Mark Lilla, author of The Stillborn God (discussed in Art's post below), engages in a dialogue with Damon Linker and Philip Jenkins, summarized here, with links to the fuller essays. They are carrying on a dialogue which John, Art and others have been conducting more informally here at our little baby blog.
There is much truth in Lilla’s approach to understanding the place of religion in American politics and history. And he is surely right to urge us not to exaggerate the threat of an emerging theocracy at home, when, as he points out, hardly any believers question the legitimacy of the country’s Constitution or basic democratic procedures. Yet I wonder whether Lilla’s conceptual schema is capable of capturing the complexities of America’s political-religious reality. No, American Christians are not, for the most part, “willing to kill or be killed” in the name of their beliefs, as Christians of earlier eras sometimes were. But is it really common for devout believers in the United States to accept that the principles underlying American government are “humanistic,” as Lilla asserts? And is it really accurate to say, as Lilla does, that one of “our” working assumptions in the United States is that “religion is essentially a private matter”? I know that I make that assumption, as does Lilla, and as do many millions of broadly secular (and a good many religious) Americans. But it is also true that many (other) millions of religious Americans explicitly reject this assumption—as they do the secular-liberal interpretation of the Constitution that Lilla assumes.
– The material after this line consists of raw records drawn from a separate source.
Computed values

Task: estimate the r2SCAN result for MgPtAu4Sc2O8 in C2/m.
Answer: elastic shear modulus 43 GPa and elastic modulus (E) 118 GPa

Task: estimate the r2SCAN result for Y2GaAlO6 in P21/c, #14.
Answer: optical permittivity ε_opt 3.99, frequency of the softest optical mode at the Brillouin-zone center 122 cm⁻¹ and top of the phonon spectrum at Γ with the LO–TO correction applied 718 cm⁻¹

Task: estimate the r2SCAN result for Zr36Ni11BiN12 in Pm, #6.
Answer: computed E_gap 0.00 eV

Q: What does r²SCAN+rVV10 give for the (001) CsTi2OTe2 surface in P4/mmm, #123?
A: The surface formation energy is 0.40 J/m².

Experimentally, Mg2P2O7 (P21/c) has a volume of 10.82 Å³/atom (296 K, diffraction).
Q: What does r2SCAN give for α-magnesium diphosphate?
A: The volume per atom is 10.9 Å³ per atom.

Task: estimate the r2SCAN result for the (-131) surface of TlDy15O23(O2) in P1.
Answer: surface formation energy 1.03 J/m²

Q: What does PBEsol give for YIr3B in Cm, #8?
A: The net magnetization is 0.00 Bohr magnetons per atom.

Task: estimate the PBEsol result for Ba9Pd6O2 in R-3, #148.
Answer: volume per atom 29.2 Å³ per atom

Task: estimate the HSE06 result for La3YTe6 in R3, #146.
Answer: computed E_gap 2.18 eV

Task: estimate the r2SCAN result for Zr3Mo4Ge2Si2 in Immm.
Answer: density ρ 7.59 g/cm3, energy relative to competing phases 98 meV atom⁻¹, cohesive energy per atom 5.71 eV/atom and DOS at EF 0.42 per eV per atom

Task: estimate the r2SCAN result for Mn4NiBi2 in I4/mcm, #140.
Answer: bulk modulus B0 64 GPa

Task: estimate the r2SCAN result for LiMg2Al2PTe4 in Cc, #9.
Answer: density ρ 3.72 g/cm3 and cohesive energy per atom 3.31 eV/atom

Q: What does r2SCAN give for the (101) Al3GeP2 surface in I-4m2, #119 (remark: perhaps lowered by a distortion)?
A: The surface formation energy is 0.89 J/m².

Task: estimate the r2SCAN result for Nb8O9N7 in Pmm2, #25.
Answer: formation energy from the elements -2.01 eV/atom

Q: What does r²SCAN+rVV10 give for TaIr2AlSb2 in I-42d?
A: The density ρ is 11.96 g/cm3, the energy relative to competing phases is 73 meV atom⁻¹, the cohesive energy per atom is 6.05 eV/atom and the DOS at EF is 0.01 per eV per atom.

Task: estimate the HSE06 result for Ca5Al4Ge4V2O24 in C2, #5 (spin-restricted).
Answer: computed E_gap 4.20 eV

Q: What does r²SCAN+rVV10 give for the (010) BaCu2TiS4 surface in Pbcm, #57?
A: The electron affinity at the semilocal level is 2.77 eV and the E_vac − E_VBM (semilocal DFT) is 4.35 eV.

Q: What does r²SCAN+rVV10 give for CaGe2As2 in R-3m, #166?
A: The bulk modulus B0 is 56 GPa.

Q: What does r2SCAN give for the (10-10) 6H-barium germanate surface in P63/mmc, #194?
A: The surface formation energy is 0.86 J/m².

Task: estimate the r2SCAN result for pyrochlore In2Ru2O7.
Answer: density ρ 7.25 g/cm3, energy relative to competing phases 49 meV atom⁻¹ and cohesive energy per atom 4.83 eV/atom

Q: What does r2SCAN give for Mg8NiRh12CuAs12 in Pm-3m, #221?
A: The volume per atom is 15.7 Å³ per atom.

Q: What does r2SCAN give for the (01-12) CuHf2BTe2 surface in P3m1, #156?
A: The surface formation energy is 0.62 J/m².

Q: What does HSE06 give for GeSi2P4 in I4/m, #87?
A: The computed E_gap is 1.79 eV.

Q: What does r2SCAN give for ScNiAl in Imma, #74?
A: The elastic shear modulus is 73 GPa and the elastic modulus (E) is 183 GPa.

In his response, Philip Jenkins takes fundamental issue with Lilla:
Let me begin with his basic argument about American exceptionalism, the idea that the lack of a powerful established church in American history meant that the country never developed a political theology. Certainly, Lilla concedes, preachers and religious figures have often advocated particular causes, but with a couple of rare exceptions, they have not challenged the basic legitimacy of American democracy. To the contrary, I would be hard pressed to point to an era in American history in which politics were not characterized by basic political theologies, often in fervent competition with each other. When Lilla opines that “Americans have rarely read the Bible as a call to political battle”, the rumbling sound you hear in the distance is the massed stirring of tens of thousands of normally placid historians searching for their pitchforks and torches before marching en masse to Columbia University to remonstrate personally with the author. His sentence is accurate, provided we replace “rarely” with “always.”
In a broader conclusion regarding what is required for the kind of "great separation" elsewhere that Lilla traces in the West following the religious wars of the 17th century, Jenkins argues
Change depends on economic development, the creation of free institutions and free media. Social pluralism is the prerequisite, not the consequence, of religious toleration. And given the right economic, legal and cultural circumstances, both the tolerance and the pluralism can flourish in any religious context. The problem lies in a stillborn modernization, not a stillborn God.
I'm not much of a Cato Institute guy -- to say the least! -- but this exchange at "Cato Unbound" is stimulating and valuable.